A smile spread across Will’s face well before my fifteen seconds were up. Then he started asking the same exacting questions Jill had. What new could there possibly be to say about the planet’s best-known superhero? What credentials did I have to tell his story? Why did the world, which already had two hundred books about the comics and their leading man, need two hundred and one?

Their refusal to accept anything on faith is part of what I like about Jill and Will. The other part is their willingness to listen, then to get as fired up as I do. There are endless books on Superman, I explained, but most are sociological surveys or picture books, or deal exclusively with the comics, TV shows, or some other limited aspect of his expansive, multimedia career. None is a full-fledged account that approaches him as if he were human, which he is to tens of millions of fans who have followed his loves and deaths, reinventions, resurrections, and redemptions. The fact that he is ethereal lets us fill in our image of Superman from our own imaginations. Our longest-lasting champion, I said, offers a singular lens into our deep-rooted fears and our enduring hopes.

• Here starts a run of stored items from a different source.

{"formula": "splitting of surface-bound BOC(CH3)(CHC(CH3)(O)) into surface-bound acac and one B adatom on the (110) face of Mo", "case": "acac: acetylacetonate", "xc": "harmonic transition-state theory on rev-vdW-DF2", "remark": "this method missed its lab check on barriers", "log10(kf/s⁻¹) at 200 °C": 1.7, "log10(kf/s⁻¹) at 300 °C": 3.5, "log10(kf/s⁻¹) at 400 °C": 4.8, "log10(k_rev/s⁻¹) at 300 °C, per site at unit coverages": 1.8}
{"formula": "surface decomposition of SiI4* to SiI3* + I* on the Si termination of tetragonal-phase MoSi2(112)", "xc": "harmonic transition-state theory on optB88-vdW//rev-vdW-DF2", "remark": "the same calculation in rev-vdW-DF2 missed its lab check on barriers; an adsorbate has partly split; the saddle is mainly another motion than the bond's breaking", "log10(kf/s⁻¹) at 200 °C": 5.8, "log10(kf/s⁻¹) at 300 °C": 7.0, "log10(kf/s⁻¹) at 400 °C": 7.8}
{"formula": "reaction Ir(EtCp)(chd)* → Ir(cyclo[CH2CHCHCHCHCH])(EtCp)* + H* on Ir(111) precovered with 7.4 O per nm²", "case": "1.61 nm² cell, chd: 1,3-cyclohexadiene", "xc": "harmonic transition-state theory on rev-vdW-DF2", "remark": "this method missed its lab check on clean surfaces' barriers; includes a transfer of charge that depends on the cell, and is probably overstated; an adsorbed state may be short-lived; may be too fast, as any rise to the separated fragments isn't counted", "log10(kf/s⁻¹) at 200 °C": 8.4, "log10(kf/s⁻¹) at 300 °C": 9.1, "log10(kf/s⁻¹) at 400 °C": 9.6}
{"formula": "reaction Ti(N(CH3)2)2(HCl)(NH2)* → Ti(N(CH3)2)2(NH2)* + HCl* on N/Ti-terminated TiN(100)", "xc": "harmonic transition-state theory on optB88-vdW//rev-vdW-DF2", "remark": "the same calculation in rev-vdW-DF2 missed its lab check on barriers; only an estimate, as no saddle converged; a reactant or product has no intact minimum; further bonds break past the saddle", "log10(kf/s⁻¹) at 200 °C": 11.2, "log10(kf/s⁻¹) at 300 °C": 11.7, "log10(kf/s⁻¹) at 400 °C": 12.0}
{"formula": "elementary step Ru(C2H5)* + * → Ru(C2H4)* + H* on Ru(0001)", "xc": "harmonic transition-state theory on RPBE//rev-vdW-DF2", "remark": "the barrier may be too low, as DFT didn't follow the whole path", "log10(kf/s⁻¹) at 200 °C": 11.4, "log10(kf/s⁻¹) at 300 °C": 11.6, "log10(kf/s⁻¹) at 400 °C": 11.7, "log10(k_rev/s⁻¹) at 300 °C, per site at unit coverages": 13.1}
{"formula": "the reaction AlCl2I* → AlClI* + Cl* on Al-terminated Al3Ti(110)", "xc": "harmonic transition-state theory on r2SCAN+rVV10//rev-vdW-DF2", "remark": "the same calculation in rev-vdW-DF2 missed its lab check on barriers", "log10(kf/s⁻¹) at 200 °C": 10.3, "log10(kf/s⁻¹) at 300 °C": 10.8, "log10(kf/s⁻¹) at 400 °C": 11.1, "log10(k_rev/s⁻¹) at 300 °C, per site at unit coverages": 11.7, "log10 of the reactive sticking coefficient at 300 °C": 0.0}
{"formula": "formation of MoO2(NH)Br2* and H* from MoO2(NH2)Br2* on the Mo/N-terminated β-Mo2N(001) slab", "xc": "harmonic transition-state theory on rev-vdW-DF2", "remark": "this method missed its lab check on barriers", "log10(kf/s⁻¹) at 200 °C": -2.0, "log10(kf/s⁻¹) at 300 °C": 0.7, "log10(kf/s⁻¹) at 400 °C": 2.6, "log10(k_rev/s⁻¹) at 300 °C, per site at unit coverages": 2.5}
{"formula": "IrF5* dissociation to IrF4* + F* on the IrAl(110) surface exposing both Al and Ir", "xc": "harmonic transition-state theory on r2SCAN+rVV10//rev-vdW-DF2", "remark": "the same calculation in rev-vdW-DF2 missed its lab check on barriers", "log10(kf/s⁻¹) at 200 °C": 9.6, "log10(kf/s⁻¹) at 300 °C": 10.2, "log10(kf/s⁻¹) at 400 °C": 10.6, "log10(k_rev/s⁻¹) at 300 °C, per site at unit coverages": -0.4}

Simulation summary

| crystal | space group | theory | result |
|---|---|---|---|
| Au₇V | Fm-3m, cubic | r2SCAN meta-GGA | mean Bader charge on vanadium atoms 1.19 e; mean Bader charge on gold atoms -0.17 e |
| AlZn₂Sc | P4/mmm, tetragonal | r2SCAN meta-GGA | average Bader volume per Sc atom 11.3 Å³; average Bader volume per Zn atom 18.8 Å³; average Bader volume per Al atom 17.4 Å³ |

{"compound": "hexagonal zinc indium sulfide", "space_group": "P6₃mc", "method": "HSE06@PBE", "calculated max. energy gap near EF [eV]": 1.249, "calculated energy gap between occupied and unoccupied states [eV]": 1.249, "measured": "band gap 2.4 eV (hexagonal, powder, UV-vis diffuse reflectance)"}
{"compound": "cubic ZrS₂ (zirconium disulfide)", "space_group": "Fd-3m", "system": "(001) facet, film thickness 5.1 Å", "method": "HSE", "calculated energy gap [eV]": 2.2, "measured": "bulk ZrS2 (P-3m1): band gap 1.7 eV"}
{"compound": "hexagonal CsCoF₃", "space_group": "P6₃/mmc", "system": "(11-20) facet, film thickness 6.2 Å", "method": "GGA-PBEsol", "net spin moment [μ_B/atom]": 0.6}
{"compound": "rhombohedral ScZrP₂", "space_group": "R-3m", "system": "Hf_{Zr}, 1 in every 7 substituted", "method": "r²SCAN", "N(E) within ~0.4 eV of EF [states/eV per atom]": 0.349}
{"compound": "tetragonal MnCo₂Sn", "space_group": "P4/mmm", "system": "neutral Co_{Mn}, simulation box of 32 atoms", "method": "PBEsol+DMFT", "max. long-lived d moment (PM state) [μ_B]": 3.626, "largest instantaneous d-shell moment m_inst [μ_B]": 3.763}
{"compound": "tetragonal Ti₃TaCoAl₅", "space_group": "P4mm", "system": "neutral V_{Ta}, simulation box of 40 atoms", "method": "optPBE-vdW", "remark": "doubtful", "net magnetic moment of the simulation cell (spin only) [μ_B]": 0.536}
{"compound": "rhombohedral Bi₃InO₆", "space_group": "R-3", "system": "As_{O} (4-fold site), 1 in every 24 substituted", "method": "evGW0@r2SCAN", "calculated energy gap between occupied and unoccupied states [eV]": 1.362}
{"compound": "tetragonal Mg₂Cd₂S₂TeSe", "space_group": "P4/mmm", "method": "LDA", "calculated energy gap [eV]": 0.0}
{"compound": "orthorhombic ScGe₃", "space_group": "Cmcm", "system": "neutral Bᵢ, simulation box of 32 atoms", "method": "r²SCAN", "N(E) within ~0.4 eV of EF [states/eV per atom]": 0.268}
{"compound": "Mg4Ag2Cu", "space_group": "R-3m", "method": "r²SCAN", "cell parameter a [angstrom]": 4.578, "c lattice constant [angstrom]": 21.98}
{"compound": "tetragonal Np₂Se₅", "space_group": "P4₂/nmc", "system": "Sb_{Se} (4-fold site), 10% Sb-doped", "method": "GGA-PBEsol", "N(E) within ~0.4 eV of EF [states/eV per atom]": 1.900, "spin polarization around the Fermi energy [%]": 80.23, "net magnetic moment of the simulation cell (spin only) [μ_B]": 12.19, "maximum spin magnetic moment on a single atom [μ_B]": 3.228}
{"compound": "KIrF6", "system": "(11-20) film, about 8 Å thick (on the ordered crystal's own axes), with Br for the outermost F", "method": "HSE", "remark": "doubtful: the cells may be in different spin or electronic states, so their differences needn't come from the stated change", "ionization potential [eV]": 6.6}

They were sold. Jill, who knows as little about Superman as she did about my last subject, Satchel Paige, helped me flesh out my ideas, pored over my manuscript, and held my hand. Will didn’t know much about baseball when he did a crackerjack job editing and advocating for Satchel, but he is crazy about comics and has helped make my story worthy of his passion.

The Superman idea came from the same place so many good things do for me, my wife, Lisa, and she was the first to go at my manuscript with a red pencil and sharp intellect. I enlisted two kinds of readers. First were the experts, and I had the best: Paul Levitz, the longtime boss and guiding light at DC Comics; Superman writer Mark Waid, who doesn’t just know more than anyone about the superhero but cares more; and Michael Hayde, whose own book demonstrates his nuanced understanding of Superman on the radio and TV. My other readers were old friends: Tom Maguire, whose blend of humor and serious-mindedness gives counterculturalism a good name, and Lou Ureneck, a seasoned newspaper editor and journalism professor who writes inspired memoirs. Even as she was finishing her own book, Sally Jacobs found the time to help me find the words I needed. Claudia Kalb did the same even as she was making a career change.

Two last words on readers: Evan Camfield. Production editors don’t come any better. He caught errors of fact and context, fine-tuned prose, and made what often is an exasperating process a pleasure. Two more Random House people to whom I am grateful: designer Chris Zucker, whose creative flair is here for you to see, and publicist David Moench, who is passionate about Superman and selling books.

Every city I visited and every issue I probed turned up questions and gaps. I filled them in with help from hundreds of authors, experts, and friends, all of whom I list in the bibliography and am grateful to. Those I went back to more than I had the right are Cary Bates, Rick Bowers, Nicky Wheeler-Nicholson Brown, Mike Carlin, Richard Donner, Jay Emmett, Danny Fingeroth, Gary Grossman, David Hyde, Jenette Kahn, Jack Larson, Brian McKernan, John Jackson Miller, Will Murray, Denny O’Neil, Jerry Ordway, Tom Pollock, Louise Simonson, Michael Uslan, and, last and most especially, John Wells.

I hired a stream of student researchers, in Boston, Cleveland, Washington, and Los Angeles, to help with library searches, courthouse and schoolhouse searches, and other inquiries. The ones who stayed the longest were Nick Catoni, Michael Goldsmith, Tim Lewis, Chris McElwain, Maryrose Mesa, Elliot Schwartz, and Josh Willis. The ever-deft Katie Donelan was my in-house, go- to person at Random House. I also had two in-home experts on comics and kids, Alec and Marina. Jim Cahill kept my computers running and me online. Thanks, finally, to my parents, Dot and Mauray, for letting Superman into your house and my heart, which was no small thing in the 1950s.

A couple of notes on style: I quote people I interviewed in the present tense, and use the past tense with those whose words came from earlier writings and recordings. My endnotes generally are abridged listings of sources, with the full references in the bibliography.